Long Branch’s Almost President
A heartbeat away from the most-powerful office on Earth.
Long Branch can’t claim that a native was ever President of the United States of America. Plenty of presidential visits, for sure; but never one born here. Close though.
Garret Augustus Hobart — born in Long Branch on a farm — was Vice President of the United States under President William McKinley, serving from 1897 until his death in 1899. Students of history know that Hobart was replaced as VP on the 1900 Republican ticket by Theodore Roosevelt who went on to become the nation’s Chief Executive (indeed, a great one) when McKinley was assassinated in September 1901.
There’s little doubt that had Hobart survived he would have remained on the Republican ticket in 1900 for a second term (McKinley greatly respected and trusted him, calling him the “Assistant President”) and would have become the President after McKinley’s death.
A Rutgers College graduate and self-taught lawyer, Hobart was a powerfully-connected New Jersey politician and banker. He rose quickly in the ranks of Garden State politics — serving as Speaker of the NJ State Assembly and President of the NJ State Senate. He was chairman of the state Republican Party when he was nominated for Vice President in St. Louis in June 1896.
“I’m a businessman; I engage in politics for recreation.”
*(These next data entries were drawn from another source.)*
Ge-O bond breaking by HCl(aq) in a cluster model of germanium (GeH(GeH3)2-OH), with 3 extra water molecules treated explicitly, 1 mol L⁻¹ preassembled etchant, via an associative pathway | ωB97M-V/SMD//B3LYP-D4 (remark: this method missed its lab check) | electronic energy of the reactant complex relative to the separated reactants -49.3 kJ/mol | electronic energy of the first transition state relative to the separated reactants (Ge-Cl forms and 2 H transfers) -29.6 kJ/mol | electronic energy of the intermediate relative to the separated reactants (adduct) -65.1 kJ/mol | electronic energy of the product complex relative to the separated reactants -66.0 kJ/mol
the aqueous cleavage of the Si-O bond of Si(CH3)(OCH3)(CH2OC(O)(C(CH3)(=CH2)))-OCH3 by OH⁻, 3 further explicit waters, etchant at 1 mol/L, associative path | ωB97M-V/SMD//B3LYP-D4 (remark: this method missed its lab check) | electronic energy of the reactant complex relative to the separated reactants -38.0 kJ/mol | electronic energy of the first transition state relative to the separated reactants (Si-O forms) -14.4 kJ/mol | electronic energy of the intermediate relative to the separated reactants (adduct) -59.7 kJ/mol | electronic energy of the second transition state relative to the separated reactants (Si-O breaks) -31.1 kJ/mol | electronic energy of the product complex relative to the separated reactants -85.3 kJ/mol
Ti–O bond cleavage by H3PO4 in the titanium silicate cluster model Ti(OH)3-OSi(OH)3 in aqueous solution, 1 M etchant, 3 more waters treated explicitly, bond from the metal to the incoming group forms first | ωB97M-V/SMD//B3LYP-D4 (remark: this method missed its lab check; includes the metal's uptake of water; the metal may hold too few waters; forms with a further bridge, which can be much lower, were left out) | electronic energy of the reactant complex relative to the separated reactants -76.8 kJ/mol | electronic energy of the first transition state relative to the separated reactants (Ti-O forms) -74.6 kJ/mol | electronic energy of the first 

When Hf2CN in P4/mmm, No. 123 is calculated with PBE, the mean density of states in a window of roughly ±0.4 eV centred on E_F is 0.209 states/eV per atom.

Computed values

Formula  Space group  Theory  Result
orthorhombic UPtGe  Pnma  r2SCAN  minimum Pt–Ge interatomic distance 2.56 Å; minimum U–Pt interatomic distance 2.98 Å
tetragonal CoFeSe<sub>2</sub>  P-4m2  r2SCAN+rVV10  minimum Co–Se interatomic distance 2.41 Å; minimum Fe–Se interatomic distance 2.41 Å
monoclinic CaCuZn<sub>11</sub>  C2/m  r2SCAN  minimum Cu–Zn interatomic distance 2.52 Å; distance between nearest zinc atoms 2.52 Å; minimum Ca–Zn interatomic distance 3.12 Å
LaScCu4  P6/mmm  r2SCAN  distance between nearest copper atoms 2.45 Å; minimum Sc–Cu interatomic distance 2.80 Å; minimum La–Cu interatomic distance 3.23 Å
Sc2Ru5GaSi2  P4/mbm  r2SCAN  minimum Ru–Si interatomic distance 2.33 Å; minimum Ru–Ga interatomic distance 2.61 Å; minimum Sc–Si interatomic distance 2.72 Å
hexagonal Hf<sub>3</sub>Ir<sub>3</sub>GaGe<sub>2</sub>  P-62m  r2SCAN  minimum Ir–Ge interatomic distance 2.51 Å; minimum Ir–Ga interatomic distance 2.56 Å; minimum Hf–Ge interatomic distance 2.78 Å
monoclinic CrTi<sub>2</sub>S<sub>6</sub>  C2/m  r2SCAN+rVV10  minimum Ti–S interatomic distance 2.36 Å; minimum Cr–S interatomic distance 2.37 Å
monoclinic C<sub>6</sub>H<sub>8</sub>N<sub>2</sub>  P2<sub>1</sub>/c  r2SCAN+rVV10  minimum C–H interatomic distance 1.09 Å; minimum C–N interatomic distance 1.33 Å
Sc6C2OS3  C2/m  r2SCAN  minimum Sc–C interatomic distance 2.31 Å; minimum Sc–O interatomic distance 2.36 Å; minimum Sc–S interatomic distance 2.57 Å
monoclinic C<sub>14</sub>H<sub>19</sub>NO<sub>5</sub>S  P2<sub>1</sub>  r2SCAN+rVV10  minimum H–N interatomic distance 1.02 Å; minimum C–H interatomic distance 1.08 Å; minimum C–O interatomic distance 1.21 Å; distance between nearest carbon atoms 1.39 Å; minimum O–S interatomic distance 1.43 Å; minimum C–N interatomic distance 1.47 Å
tetragonal MnNi<sub>14</sub>Sb  P4/mmm  r2SCAN  distance between nearest nickel atoms 2.44 Å; minimum Mn–Ni interatomic distance 2.52 Å; minimum Ni–Sb interatomic distance 2.52 Å
tetragonal NaCr<sub>2</sub>ThO<sub>8</sub>  I-4m2  r2SCAN+U  minimum Cr–O interatomic distance 1.64 Å; minimum Th–O interatomic distance 2.32 Å; minimum Na–O interatomic distance 2.39 Å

Born in Long Branch in June 1844, Hobart grew up in the Marlboro Twp. area. He and his wife, Jennie Tuttle Hobart, had 4 children. He also owned several homes in Monmouth Beach and the West Long Branch area.
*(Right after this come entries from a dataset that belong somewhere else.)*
First-principles data

At the r2SCAN+rVV10 level, beta-As2Te3 (R-3m) shows a net moment of 0.00 μB/atom.
At the hybrid DFT (HSE06) level, the manganese niobium oxide Mn3NbO8 (Immm, orthorhombic) shows an energy of formation of -1.98 eV/atom.
At the DFT (r2SCAN) level, the calcium iron nickel hydride Ca2FeNiH6 (Fm-3m, cubic) shows a net moment of 0.00 μB/atom.
At the DFT (r2SCAN) level, ordered Hf0.5Zr0.5PtGe (001) (P-4m2, tetragonal) (remark: may be polar) shows a surface energy of 2.05 J/m2.
At the r2SCAN+rVV10 level, Ca2LaY5Te8 (P4/mmm) shows a bulk modulus of 61 GPa.
At the hybrid DFT (HSE06) level, Y3MgAs3Te (I-43m) (remark: without spin-orbit coupling) shows a calculated band gap of 0.19 eV.
At the hybrid DFT (HSE06) level, Ba5Au(PO4)3 (P63/m) (temperature: 300) shows a lattice thermal conductivity in HSE06 at 300 K in the best direction of 0.71 W/(m K), a mean lattice thermal conductivity with one isotope of each element at 300 K by the Boltzmann equation in HSE06 of 0.66 W/(m K), a share of the heat-carrying phonons' scattering that is by four-phonon collisions at 300 K by the Boltzmann equation in HSE06 of 15.9 %, a free path beyond which half of the heat is carried at 300 K by the Boltzmann equation in HSE06 of 14.3 nm, a lattice thermal conductivity along a at 300 K by the Boltzmann equation in HSE06 of 0.63 W/(m K) and a lattice thermal conductivity along b at 300 K by the Boltzmann equation in HSE06 of 0.63 W/(m K).
According to HSE06 with spin-orbit coupling where it matters, averaged at 300 K, over all directions, ZnSiAs2 (Pmc21, orthorhombic) (carriers: holes) has a mean hole mass in HSE06 of 0.32 mₑ.
According to DFT (PBEsol), the (310) surface of LiDy2Rh (Fm-3m) has a work function of 3.08 eV.
At the r2SCAN+rVV10 level, a (103)-oriented surface of cadmium gallium tin phosphide CdGa2SnP4 (I-42m, tetragonal) shows an ionization energy of 5.26 eV.
At the HSE06+D3 level, Sn2Sb2Se5 (P-3m1) shows a calculated least direct gap of 0.27 eV, a density of 6.27 g/cm³ and an energy above competing phases of 35 meV/atom.
According to hybrid DFT (HSE06), NaSrLaZn3O6 (P212121, orthorhombic) has a calculated least direct gap of 3.96 eV.
At the DFT (r2SCAN) level, intermetallic Pa3Tc2RuSn3 (P-62m, hexagonal) shows a shear modulus of 28 GPa and a Young's modulus of 79 GPa.
At the DFT (r2SCAN) level, the silver zinc aluminum selenide AgZn2AlSe4 (I-42m, tetragonal) shows a density of 5.10 g/cm³, an energy above competing phases of 10 meV/atom and a cohesive energy of 3.22 eV/atom.
At the r2SCAN+rVV10 level, the rubidium copper hafnium telluride RbCuHfTe3 (Cmcm, orthorhombic) shows a bulk modulus of 31 GPa.
At the DFT (r2SCAN) level, LaSiAs2P (101) (P21, monoclinic) shows a surface energy of 0.59 J/m2.
At the r2SCAN+U level, the thallium vanadium oxide Tl2VO3 (Pm, monoclinic) shows an energy of formation of -1.67 eV/atom.
At the DFT (r2SCAN) level, Zn2Ge3O8 (P4332) shows an energy of formation of -1.77 eV/atom.
Experimentally, Al2SiO5 (sillimanite, Pnma) has a thermal conductivity of 9.09 W/(m K) (polycrystal, 298 K). According to hybrid DFT (HSE06), Al2SiO5 (C2/c, monoclinic) (temperature: 300) has a lattice thermal conductivity along c at 300 K by the Boltzmann equation in HSE06 of 17.70 W/(m K).
According to DFT (r2SCAN), the tantalum silicide TaSi2 (Fddd, orthorhombic) has a net moment of 0.00 μB/atom.
According to DFT (r2SCAN), the vanadium iron copper germanide V3Fe5CuGe (R3m, rhombohedral) has an energy of formation of -0.01 eV/atom.
At the r2SCAN+rVV10 level, ordered Hg0.25Cd0.5Zn0.25Se (Pmn21, orthorhombic) shows a net moment of 0.00 μB/atom.
At the anisotropic Eliashberg theory in r2SCAN level, MoTc2Si (P4/mmm) (spin-orbit: if heavy) shows a superconducting temperature by anisotropic Eliashberg theory in r2SCAN, with any correction for spin-orbit coupling of 1.5 K.
At the DFT (r2SCAN) level, the (1-10) surface of HfZr2TiO8 (P-1) shows a surface energy of 1.30 J/m2.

It was Hobart’s strong fundraising connections with Eastern big business and his ability to help carry New Jersey’s electoral votes that secured his place as the nation’s 24th vice president. Back then — as today — New Jersey was inhospitable to Republicans. In fact, Abraham Lincoln didn’t carry the state in either of his two successful presidential races. The McKinley-Hobart ticket won with 51% of the national vote against Democrat William Bryan and the Republicans carried New Jersey (then with 10 electoral votes) for the first time in 24 years (with nearly 60% of the vote).
In November 1899, he was the incumbent Vice President of the US when he died of a heart attack at the age of 55 in Patterson, NJ. Wealthy industrialists George F. Baker, E.A. Walton and William Barbour served as his pallbearers. The only other NJ native to be elected a US Vice President (from 1801–1805) was Aaron Burr. Hobart would be the sixth US vice president to die in office.